Here you paint what you seem to imply is a portrait of a typical GOP delegate. Sounds fair enough to me, although I'm probably not the best judge because I'm not a movement 'conservative.' But you're describing a 'little guy' -- I can imagine him as a guy who owns an auto parts store in Anytown, Iowa, and belongs to a Tea Party. Listens to Rush and Hannity on the radio at the store, goes home to an evening with Greta and Bill O'Reilly, and listens to his pastor from a church pew on Sunday. We all know the messages he's consuming pretty much 24/7, whether we agree with them or not. You hold him up as an object of study and example for comment by those here (right and left) and, depending on our politics, we either mock or cheer his ideas.
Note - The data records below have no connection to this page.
Relaxed structures: Fm-3m YH2(111) on Fm-3m SrS(100)

14 cells of YH2(111) on 9 of SrS(100), with [2-1-1] along [011]; the film is strained by +4.2% and −4.1% in the plane and +0.1% along its normal. The learned potential PET-MAD placed the film on the substrate, for up to three pairs of terminations. DFT then relaxed up to 6 Å on each side of the interface, with the rest of the substrate held and the rest of the film rigid, and the same atoms of each slab alone.

The interface (112 H, 54 S, 54 Sr and 56 Y atoms), relaxed in r2SCAN+rVV10:
276
Lattice="-12.7808 0 0 -4.2603 -12.7808 0 0 0 43.2" pbc="T T F"
S -17.038 -12.777 7.518
S -12.777 -12.777 7.518
S -8.517 -12.777 7.518
S -12.777 -8.517 7.518
S -8.517 -8.517 7.518
S -4.257 -8.517 7.518
S -12.777 -4.257 7.518
S -8.517 -4.257 7.518
S -4.257 -4.257 7.518
Sr -14.907 -10.648 7.564
Sr -10.647 -10.648 7.564
Sr -6.387 -10.648 7.564
Sr -14.907 -6.388 7.564
Sr -10.647 -6.388 7.564
Sr -6.387 -6.388 7.564
Sr -10.647 -2.128 7.564
Sr -6.387 -2.128 7.564
Sr -2.126 -2.128 7.564
Sr -17.036 -12.777 10.506
Sr -12.776 -12.777 10.506
Sr -8.516 -12.777 10.506
S -14.908 -10.646 10.521
S -10.648 -10.646 10.521
S -6.387 -10.646 10.521
Sr -12.776 -8.517 10.506
Sr -8.516 -8.517 10.506
Sr -4.255 -8.517 10.506
S -14.908 -6.386 10.521
S -10.648 -6.386 10.521
S -6.387 -6.386 10.521
Sr -12.776 -4.256 10.506
Sr -8.516 -4.256 10.506
Sr -4.255 -4.256 10.506
S -10.648 -2.126 10.521
S -6.387 -2.126 10.521
S -2.127 -2.126 10.521
Sr -14.911 -10.651 13.528
Sr -10.651 -10.651 13.528
Sr -6.39 -10.651 13.528
S -12.781 -8.521 13.528
S -8.521 -8.521 13.528
S -4.26 -8.521 13.528
Sr -10.651 -6.39 13.528
Sr -6.39 -6.39 13.528
Sr -2.13 -6.39 13.528
S -12.781 -4.26 13.528
S -8.521 -4.26 13.528
S -4.26 -4.26 13.528
Sr -10.651 -2.13 13.528
Sr -6.39 -2.13 13.528
Sr -2.13 -2.13 13.528
S -8.521 0 13.528
S -4.26 0 13.528
S 0 0 13.528
S -14.911 -10.651 16.541
S -10.651 -10.651 16.541
S -6.39 -10.651 16.541
Sr -12.781 -8.521 16.541
Sr -8.521 -8.521 16.541
Sr -4.26 -8.521 16.541
S -10.651 -6.39 16.541
S -6.39 -6.39 16.541
S -2.13 -6.39 16.541
Sr -12.781 -4.26 16.541
Sr -8.521 -4.26 16.541
Sr -4.26 -4.26 16.541
S -10.651 -2.13 16.541
S -6.39 -2.13 16.541
S -2.13 -2.13 16.541
Sr -8.521 0 16.541
Sr -4.26 0 16.541
Sr 0 0 16.541
S -4.267 -12.771 19.544
Sr -10.659 -10.677 19.534
S -12.781 -8.53 19.484
S -8.546 -8.532 19.547
Sr -10.66 -6.397 19.525
S -12.783 -4.257 19.496
S -8.543 -4.269 19.533
Sr -10.661 -2.123 19.534
S -8.532 -0.013 19.498
Sr -14.922 -10.644 19.553
Sr -6.405 -10.648 19.574
S -4.269 -8.521 19.604
Sr -6.405 -6.402 19.589
Sr -2.142 -6.395 19.565
S -4.27 -4.274 19.598
Sr -6.4 -2.157 19.563
Sr -2.142 -2.132 19.558
S -4.275 -0.019 19.564
Sr -12.775 -8.53 22.393
Sr -12.774 -4.268 22.413
Sr -8.538 -0.009 22.423
Sr -8.576 -8.547 22.51
Sr -8.572 -4.263 22.488
Sr -4.292 -0.029 22.543
Sr -0.005 -0.013 22.503
S -10.724 -10.756 22.559
S -14.848 -10.621 22.581
S -6.452 -10.625 22.587
Sr -4.288 -8.548 22.627
S -14.817 -6.388 22.587
S -10.717 -6.404 22.56
S -6.493 -6.417 22.611
Sr -4.292 -4.282 22.609
S -6.473 -2.227 22.588
S -10.666 -2.076 22.573
S -2.086 -2.115 22.57
H -13.049 -12.091 24.869
H -12.795 -8.348 24.874
H -12.556 -4.599 24.889
H -9.021 -3 24.921
H -12.342 -0.882 24.931
H -5.467 -0.756 24.894
H -9.516 -9.952 25.006
H -5.786 -4.556 24.95
H -3.583 -10.05 25.05
H -6.182 -8.364 25.052
H -9.277 -6.487 25.079
H -6.68 -12.104 25.167
H -3.261 -6.521 25.21
H -2.885 -2.959 25.231
Y -10.861 -11.817 25.728
Y -14.101 -10.176 25.658
Y -13.815 -6.485 25.702
Y -7.185 -6.442 25.71
Y -6.902 -2.744 25.684
Y -10.08 -1.065 25.708
Y -7.509 -10.11 25.843
Y -10.563 -8.213 25.834
Y -10.307 -4.665 25.824
Y -13.479 -2.804 25.856
Y -4.6 -11.928 26.036
Y -3.611 -0.994 26.03
Y -4.256 -8.282 26.155
Y -3.943 -4.641 26.151
H -15.202 -11.934 26.436
H -11.916 -10.005 26.392
H -11.639 -6.381 26.423
H -8.129 -4.55 26.43
H -11.306 -2.776 26.421
H -7.892 -0.885 26.37
H -8.786 -11.827 26.528
H -14.857 -8.277 26.487
H -8.424 -8.191 26.486
H -5.191 -6.391 26.642
H -1.78 -4.612 26.551
H -4.886 -2.716 26.591
H -1.5 -0.944 26.617
H -5.474 -10.058 26.651
H -10.947 -11.871 27.941
H -13.977 -10.075 27.935
H -10.023 -0.934 27.933
H -7.593 -10.049 28.049
H -10.638 -8.225 27.99
H -13.675 -6.435 27.965
H -7.281 -6.401 27.991
H -10.33 -4.578 27.984
H -13.372 -2.791 28.031
H -6.983 -2.747 27.951
H -4.552 -11.921 28.149
H -4.253 -8.254 28.245
H -3.957 -4.583 28.245
H -3.652 -0.92 28.157
Y -11.865 -10.006 28.728
Y -11.565 -6.348 28.747
Y -8.181 -4.514 28.73
Y -11.248 -2.687 28.746
Y -7.891 -0.872 28.707
Y -15.186 -11.822 28.761
Y -8.827 -11.795 28.786
Y -14.872 -8.186 28.793
Y -8.492 -8.151 28.76
Y -1.796 -4.553 28.819
Y -4.892 -2.685 28.83
Y -1.513 -0.916 28.844
Y -5.489 -10.04 28.86
Y -5.197 -6.365 28.858
H -13.064 -11.783 29.517
H -9.749 -9.923 29.544
H -12.749 -8.131 29.526
H -9.433 -6.281 29.537
H -12.442 -4.476 29.537
H -9.119 -2.639 29.523
H -5.802 -0.793 29.548
H -6.711 -11.804 29.57
H -3.324 -9.971 29.569
H -6.404 -8.139 29.567
H -3.029 -6.323 29.578
H -6.102 -4.462 29.56
H -2.744 -2.674 29.577
H -12.142 -0.832 29.552
H -15.204 -11.807 31.026
H -8.814 -11.807 31.026
H -11.857 -9.981 31.026
H -5.466 -9.981 31.026
H -14.9 -8.155 31.026
H -8.509 -8.155 31.026
H -11.552 -6.329 31.026
H -5.162 -6.329 31.026
H -8.205 -4.504 31.026
H -1.815 -4.504 31.026
H -11.248 -2.678 31.026
H -4.858 -2.678 31.026
H -7.901 -0.852 31.026
H -1.51 -0.852 31.026
Y -13.076 -11.761 31.776
Y -6.686 -11.761 31.776
Y -9.729 -9.935 31.776
Y -3.339 -9.935 31.776
Y -12.772 -8.109 31.776
Y -6.382 -8.109 31.776
Y -9.425 -6.283 31.776
Y -3.034 -6.283 31.776
Y -12.468 -4.458 31.776
Y -6.077 -4.458 31.776
Y -9.12 -2.632 31.776
Y -2.73 -2.632 31.776
Y -12.164 -0.806 31.776
Y -5.773 -0.806 31.776
H -10.948 -11.714 32.545
H -4.557 -11.714 32.545
H -13.991 -9.888 32.545
H -7.6 -9.888 32.545
H -10.643 -8.063 32.545
H -4.253 -8.063 32.545
H -13.686 -6.237 32.545
H -7.296 -6.237 32.545
H -10.339 -4.411 32.545
H -3.949 -4.411 32.545
H -13.382 -2.585 32.545
H -6.992 -2.585 32.545
H -10.035 -0.759 32.545
H -3.644 -0.759 32.545
H -13.078 -11.74 34.065
H -6.688 -11.74 34.065
H -9.731 -9.915 34.065
H -3.34 -9.915 34.065
H -12.774 -8.089 34.065
H -6.383 -8.089 34.065
H -9.426 -6.263 34.065
H -3.036 -6.263 34.065
H -12.469 -4.437 34.065
H -6.079 -4.437 34.065
H -9.122 -2.611 34.065
H -2.732 -2.611 34.065
H -12.165 -0.786 34.065
H -5.775 -0.786 34.065
Y -10.947 -11.688 34.741
Y -4.557 -11.688 34.741
Y -13.99 -9.862 34.741
Y -7.6 -9.862 34.741
Y -10.643 -8.036 34.741
Y -4.253 -8.036 34.741
Y -13.686 -6.21 34.741
Y -7.295 -6.21 34.741
Y -10.339 -4.385 34.741
Y -3.948 -4.385 34.741
Y -13.382 -2.559 34.741
Y -6.991 -2.559 34.741
Y -10.034 -0.733 34.741
Y -3.644 -0.733 34.741
H -15.214 -11.656 35.676
H -8.824 -11.656 35.676
H -11.867 -9.83 35.676
H -5.476 -9.83 35.676
H -14.91 -8.004 35.676
H -8.52 -8.004 35.676
H -11.562 -6.178 35.676
H -5.172 -6.178 35.676
H -8.215 -4.352 35.676
H -1.825 -4.352 35.676
H -11.258 -2.527 35.676
H -4.868 -2.527 35.676
H -7.911 -0.701 35.676
H -1.521 -0.701 35.676

The strained slab of Fm-3m YH2(111) alone (112 H and 56 Y atoms), relaxed in r2SCAN+rVV10:
168
Lattice="-12.7808 0 0 -4.2603 -12.7808 0 0 0 24" pbc="T T F"
H -13.08 -11.984 6.649
H -6.69 -11.984 6.649
H -16.123 -10.158 6.649
H -9.733 -10.158 6.649
H -12.776 -8.332 6.649
H -6.386 -8.332 6.649
H -9.429 -6.506 6.649
H -3.038 -6.506 6.649
H -12.472 -4.68 6.649
H -6.081 -4.68 6.649
H -9.124 -2.855 6.649
H -2.734 -2.855 6.649
H -12.167 -1.029 6.649
H -5.777 -1.029 6.649
Y -10.955 -11.954 7.601
Y -4.565 -11.954 7.601
Y -13.998 -10.128 7.601
Y -7.608 -10.128 7.601
Y -10.651 -8.303 7.601
Y -4.261 -8.303 7.601
Y -13.694 -6.477 7.601
Y -7.304 -6.477 7.601
Y -10.347 -4.651 7.601
Y -3.956 -4.651 7.601
Y -13.39 -2.825 7.601
Y -6.999 -2.825 7.601
Y -10.042 -0.999 7.601
Y -3.652 -0.999 7.601
H -15.218 -11.892 8.22
H -8.828 -11.892 8.22
H -11.871 -10.066 8.22
H -5.48 -10.066 8.22
H -14.914 -8.24 8.22
H -8.524 -8.24 8.22
H -11.567 -6.414 8.22
H -5.176 -6.414 8.22
H -8.219 -4.589 8.22
H -1.829 -4.589 8.22
H -11.262 -2.763 8.22
H -4.872 -2.763 8.22
H -7.915 -0.937 8.22
H -1.524 -0.937 8.22
H -10.953 -11.906 9.758
H -4.563 -11.906 9.758
H -13.996 -10.08 9.758
H -7.606 -10.08 9.758
H -10.649 -8.255 9.758
H -4.259 -8.255 9.758
H -13.692 -6.429 9.759
H -7.302 -6.429 9.758
H -10.345 -4.603 9.758
H -3.954 -4.603 9.759
H -13.388 -2.777 9.759
H -6.997 -2.777 9.759
H -10.04 -0.951 9.758
H -3.65 -0.951 9.758
Y -15.217 -11.847 10.499
Y -8.826 -11.847 10.499
Y -11.869 -10.022 10.499
Y -5.479 -10.022 10.499
Y -14.912 -8.196 10.498
Y -8.522 -8.196 10.499
Y -11.565 -6.37 10.499
Y -5.175 -6.37 10.499
Y -8.218 -4.544 10.499
Y -1.827 -4.544 10.499
Y -11.261 -2.718 10.499
Y -4.87 -2.718 10.499
Y -7.913 -0.893 10.499
Y -1.523 -0.893 10.499
H -13.092 -11.797 11.269
H -6.702 -11.797 11.269
H -9.745 -9.971 11.269
H -3.354 -9.971 11.269
H -12.788 -8.145 11.269
H -6.397 -8.145 11.269
H -9.44 -6.319 11.269
H -3.05 -6.319 11.269
H -12.483 -4.493 11.269
H -6.093 -4.493 11.269
H -9.136 -2.667 11.269
H -2.745 -2.667 11.269
H -12.179 -0.842 11.269
H -5.789 -0.842 11.269
H -15.217 -11.829 12.74
H -8.826 -11.829 12.74
H -11.87 -10.003 12.74
H -5.479 -10.003 12.74
H -14.913 -8.177 12.74
H -8.522 -8.177 12.74
H -11.565 -6.351 12.74
H -5.175 -6.351 12.74
H -8.218 -4.526 12.74
H -1.828 -4.526 12.74
H -11.261 -2.7 12.74
H -4.87 -2.7 12.74
H -7.914 -0.874 12.74
H -1.523 -0.874 12.74
Y -13.089 -11.783 13.491
Y -6.699 -11.783 13.491
Y -9.742 -9.957 13.491
Y -3.352 -9.957 13.491
Y -12.785 -8.131 13.491
Y -6.395 -8.131 13.491
Y -9.438 -6.305 13.491
Y -3.047 -6.305 13.491
Y -12.481 -4.48 13.491
Y -6.09 -4.48 13.491
Y -9.133 -2.654 13.491
Y -2.743 -2.654 13.491
Y -12.176 -0.828 13.491
Y -5.786 -0.828 13.491
H -10.961 -11.736 14.26
H -4.57 -11.736 14.26
H -14.004 -9.91 14.26
H -7.613 -9.91 14.26
H -10.656 -8.085 14.26
H -4.266 -8.085 14.26
H -13.699 -6.259 14.26
H -7.309 -6.259 14.26
H -10.352 -4.433 14.26
H -3.962 -4.433 14.26
H -13.395 -2.607 14.26
H -7.005 -2.607 14.26
H -10.048 -0.781 14.26
H -3.657 -0.781 14.26
H -13.091 -11.762 15.779
H -6.701 -11.762 15.779
H -9.744 -9.937 15.779
H -3.353 -9.937 15.779
H -12.787 -8.111 15.779
H -6.396 -8.111 15.779
H -9.439 -6.285 15.779
H -3.049 -6.285 15.779
H -12.482 -4.459 15.779
H -6.092 -4.459 15.779
H -9.135 -2.633 15.779
H -2.745 -2.633 15.779
H -12.178 -0.807 15.779
H -5.788 -0.807 15.779
Y -10.96 -11.71 16.455
Y -4.57 -11.71 16.455
Y -14.003 -9.884 16.455
Y -7.613 -9.884 16.455
Y -10.656 -8.058 16.455
Y -4.265 -8.058 16.455
Y -13.699 -6.232 16.455
Y -7.308 -6.232 16.455
Y -10.351 -4.407 16.455
Y -3.961 -4.407 16.455
Y -13.395 -2.581 16.455
Y -7.004 -2.581 16.455
Y -10.047 -0.755 16.455
Y -3.657 -0.755 16.455
H -15.227 -11.678 17.39
H -8.837 -11.678 17.39
H -11.88 -9.852 17.39
H -5.489 -9.852 17.39
H -14.923 -8.026 17.39
H -8.532 -8.026 17.39
H -11.575 -6.2 17.39
H -5.185 -6.2 17.39
H -8.228 -4.374 17.39
H -1.838 -4.374 17.39
H -11.271 -2.549 17.39
H -4.881 -2.549 17.39
H -7.924 -0.723 17.39
H -1.533 -0.723 17.39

But while we're dissecting Mr. Average Delegate, you're not asking us to look at the motives, attitudes, and methods of the people funding the GOP who are pouring billions (and have been for decades) into 'informing' Mr. Delegate. Once again, just as in the wake of the bank meltdown, we are encouraged to focus on the little guy and never pull back the curtain on the real power in the party. What are the elite's motives? What are their goals? Why have they worked so long and spent so much money to be sure Mr. Delegate is looking at his neighbors rather than the bankers/CEO's or their wholly-owned politicians when he assigns blame for his declining fortunes? Why does he believe the teachers who educated his children and the firefighters who would save his store are moochers because of their 'lavish' benefits, while the incompetent bankers who received trillions of our tax dollars when their casino collapsed have his best interests at heart? What is the elite's end-game, their vision of our future?
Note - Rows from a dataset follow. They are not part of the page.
Relaxed surfaces of ScMo2C2H (Immm)

Miller indices refer to the conventional cell with roughly a = 3.0 Å, b = 9.3 Å, c = 4.3 Å. A slab's termination, or an adsorbate's site, needn't be the most stable one. Unless it was free, the lattice is the bulk crystal's, which may come from another functional.

A (010) slab (12 C, 6 H, 12 Mo and 6 Sc atoms), relaxed in PBEsol with the first 16 atoms held:
36
Lattice="4.244 0 0 0 6.1903 0 0 0 29.1994" pbc="T T F"
Sc 0 0 12.216
H 2.122 0 12.216
Sc 0 3.095 12.216
H 2.122 3.095 12.216
C 0 1.548 13.82
C 0 4.643 13.82
Mo 2.122 1.548 13.965
Mo 2.122 4.643 13.965
Mo 0 0 15.234
Mo 0 3.095 15.234
C 2.122 0 15.38
C 2.122 3.095 15.38
H 0 1.548 16.983
Sc 2.122 1.548 16.983
H 0 4.643 16.983
Sc 2.122 4.643 16.983
Sc 2.122 1.547 7.584
H 0 1.547 7.789
C 2.122 3.132 8.963
C 2.122 6.153 8.965
Mo 0 0.045 9.251
Mo 0 3.051 9.252
Mo 2.122 4.643 10.38
Mo 2.122 1.548 10.53
C 0 1.548 10.631
C 0 4.643 10.607
C 2.122 0 18.568
C 2.122 3.095 18.593
Mo 0 0 18.669
Mo 0 3.095 18.82
Mo 2.122 1.503 19.948
Mo 2.122 4.687 19.948
C 0 1.585 20.234
C 0 4.606 20.236
H 2.122 0.001 21.41
Sc 0 0.001 21.616

A (010) slab (6 C, 3 H, 6 Mo and 3 Sc atoms), relaxed in PBEsol with the first 6 atoms held:
18
Lattice="3.0951 0 0 0 4.244 0 0 0 27.5963" pbc="T T F"
Sc 0 0 12.216
H 0 2.122 12.216
C 1.548 0 13.82
Mo 1.548 2.122 13.965
Mo 0 0 15.234
C 0 2.122 15.38
Sc 1.548 2.122 7.501
H 1.548 0 7.869
C 0 2.122 8.993
Mo 0 0 9.187
Mo 1.548 2.122 10.431
C 1.548 0 10.625
H 1.548 0 16.696
Sc 1.548 2.122 16.996
C 0 2.122 18.617
Mo 0 0 18.872
Mo 1.548 2.122 19.959
C 1.548 0 20.252

A (130) slab (10 C, 5 H, 10 Mo and 5 Sc atoms), relaxed in PBEsol with the first 6 atoms held:
30
Lattice="4.244 0 0 -2.122 6.6539 0 0 0 23.9923" pbc="T T F"
Mo 0 4.321 11.884
Sc 0 0 11.996
H 2.122 0 11.996
C 0 2.228 12.006
C 2.122 4.426 11.986
Mo 2.122 2.333 12.108
H 2.122 4.747 7.315
C 0 2.092 7.422
Sc 0 4.349 7.515
C 0 6.583 7.514
Mo 0 0.024 7.743
Mo 2.122 1.937 7.663
H 2.122 2.43 9.449
Mo 0 6.469 9.687
Sc 0 2.171 9.766
C 0 4.395 9.761
C 2.122 6.594 9.769
Mo 2.122 4.484 9.907
Mo 0 2.17 14.086
C 0 0.06 14.223
C 2.122 2.259 14.232
Sc 2.122 4.483 14.227
Mo 2.122 0.185 14.305
H 0 4.223 14.544
Mo 2.122 6.63 16.249
Mo 0 4.717 16.329
C 2.122 0.071 16.479
Sc 2.122 2.304 16.478
C 2.122 4.562 16.57
H 0 1.907 16.677

A (150) slab (28 C, 14 H, 28 Mo and 14 Sc atoms), relaxed in PBEsol with the first 32 atoms held:
84
Lattice="4.244 0 0 0 18.1762 0 0 0 26.2632" pbc="T T F"
C 0 2.158 11.25
C 2.122 11.247 11.25
Mo 2.122 2.235 11.374
Mo 0 11.323 11.374
Mo 0 4.218 11.642
Mo 2.122 13.306 11.642
C 2.122 4.294 11.767
C 0 13.383 11.767
H 0 6.453 12.32
Sc 2.122 6.453 12.32
Sc 0 15.541 12.32
H 2.122 15.541 12.32
C 2.122 8.611 12.873
C 0 17.699 12.873
Mo 0 8.688 12.997
Mo 2.122 17.776 12.997
Mo 0 1.583 13.266
Mo 2.122 10.671 13.266
C 2.122 1.659 13.39
C 0 10.747 13.39
H 0 3.818 13.943
Sc 2.122 3.818 13.943
Sc 0 12.906 13.943
H 2.122 12.906 13.943
C 2.122 5.976 14.497
C 0 15.064 14.497
Mo 0 6.052 14.621
Mo 2.122 15.141 14.621
Mo 2.122 8.035 14.889
Mo 0 17.123 14.889
C 0 8.112 15.013
C 2.122 17.2 15.013
H 0 15.071 7.071
Sc 2.122 14.571 7.464
C 0 7.482 7.95
C 2.122 16.6 7.977
Mo 2.122 7.609 8.203
Mo 0 16.614 8.199
C 0 0.498 8.421
C 2.122 9.549 8.416
Mo 2.122 0.321 8.646
Mo 0 9.46 8.631
H 0 11.382 8.621
Sc 0 2.626 9.059
Sc 2.122 11.661 9.054
H 2.122 2.8 9.173
C 0 4.748 9.503
C 2.122 13.844 9.537
Mo 2.122 4.83 9.811
Mo 0 13.974 9.794
Mo 0 6.761 9.913
Mo 2.122 15.923 10.036
C 2.122 6.915 10.119
C 0 16.019 10.147
H 2.122 0.303 10.494
H 0 9.378 10.486
Sc 0 0.007 10.706
Sc 2.122 9.073 10.702
Sc 2.122 1.175 15.557
Sc 0 10.286 15.562
H 0 0.879 15.769
H 2.122 9.98 15.777
C 2.122 3.339 16.116
C 0 12.443 16.144
Mo 0 3.435 16.227
Mo 2.122 12.597 16.35
Mo 2.122 5.385 16.469
Mo 0 14.529 16.453
C 0 5.515 16.726
C 2.122 14.611 16.76
H 0 16.559 17.09
Sc 0 7.698 17.21
Sc 2.122 16.733 17.204
Mo 0 0.861 17.617
H 2.122 7.977 17.643
Mo 2.122 9.898 17.632
C 2.122 0.684 17.842
C 0 9.81 17.847
Mo 2.122 2.745 18.064
Mo 0 11.75 18.06
C 0 2.759 18.286
C 2.122 11.876 18.313
Sc 0 4.788 18.799
H 2.122 4.287 19.192

A (011) slab (8 C, 4 H, 8 Mo and 4 Sc atoms), relaxed in PBEsol with the first 10 atoms held:
24
Lattice="3.0951 0 0 1.5476 5.2175 0 0 0 29.6972" pbc="T T F"
C 1.548 3.191 11.902
Sc 3.095 1.726 12.554
C 1.548 0.262 13.206
Mo 1.548 4.187 13.782
H 3.095 2.589 14.493
Mo 1.548 0.991 15.204
C 1.548 4.917 15.78
Sc 3.095 3.452 16.431
C 1.548 1.988 17.083
Mo 3.095 0.696 17.659
Mo 3.095 2.772 7.628
C 1.548 1.525 7.855
Sc 3.095 0.074 8.638
C 3.095 3.792 9.332
Mo 1.548 2.443 9.93
H 3.095 1.016 10.566
Mo 3.095 4.479 11.301
H 3.095 4.168 18.428
Mo 1.548 2.731 19.059
C 3.095 1.377 19.629
Sc 3.095 5.112 20.401
C 1.548 3.658 21.095
Mo 3.095 2.374 21.351
H 1.548 1.314 22.102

And with Citizens United, and the 'dark money' operations, we now have billionaires from around the world funding the messages Mr. Delegate hears and the pols they want to have elected. The Chinese billionaire can set up a shell corporation (they're people too, my friend!) and play away in our elections. Heck, forget the Chinese: what does Sheldon Adelson want in return for his millions of donations? Freedom from federal prosecution for his overseas gambling operations? A blank check for Bibi Netanyahu's agenda? Who knows? But there's a reason the GOP is forever either demonizing or deifying the little guy: because it's much easier for them to pursue their agenda unnoticed if we're at each other's throats, rather than looking around to see who's actually gaining under their policies.
I have to say: even though we're 180 degrees apart on our politics, I feel sorry for Mr. Average Delegate being held up for public dissection of his views and attitudes, while Mr. Adelson and the dark money crowd are never held up by the media for the same examination.
It's a great question from "Grace_5." I hope I won't sound like I'm advertising, but if you want to know my view of this question, I've just written a whole book about it! The story of Patriots is the story of how great wealth is deployed for political ends -- and how people are mobilized to fall in line. I quite agree with you, the ideas described in my little satire today have been elaborately instilled. It takes more than a couple of paragraphs, however, to describe the process.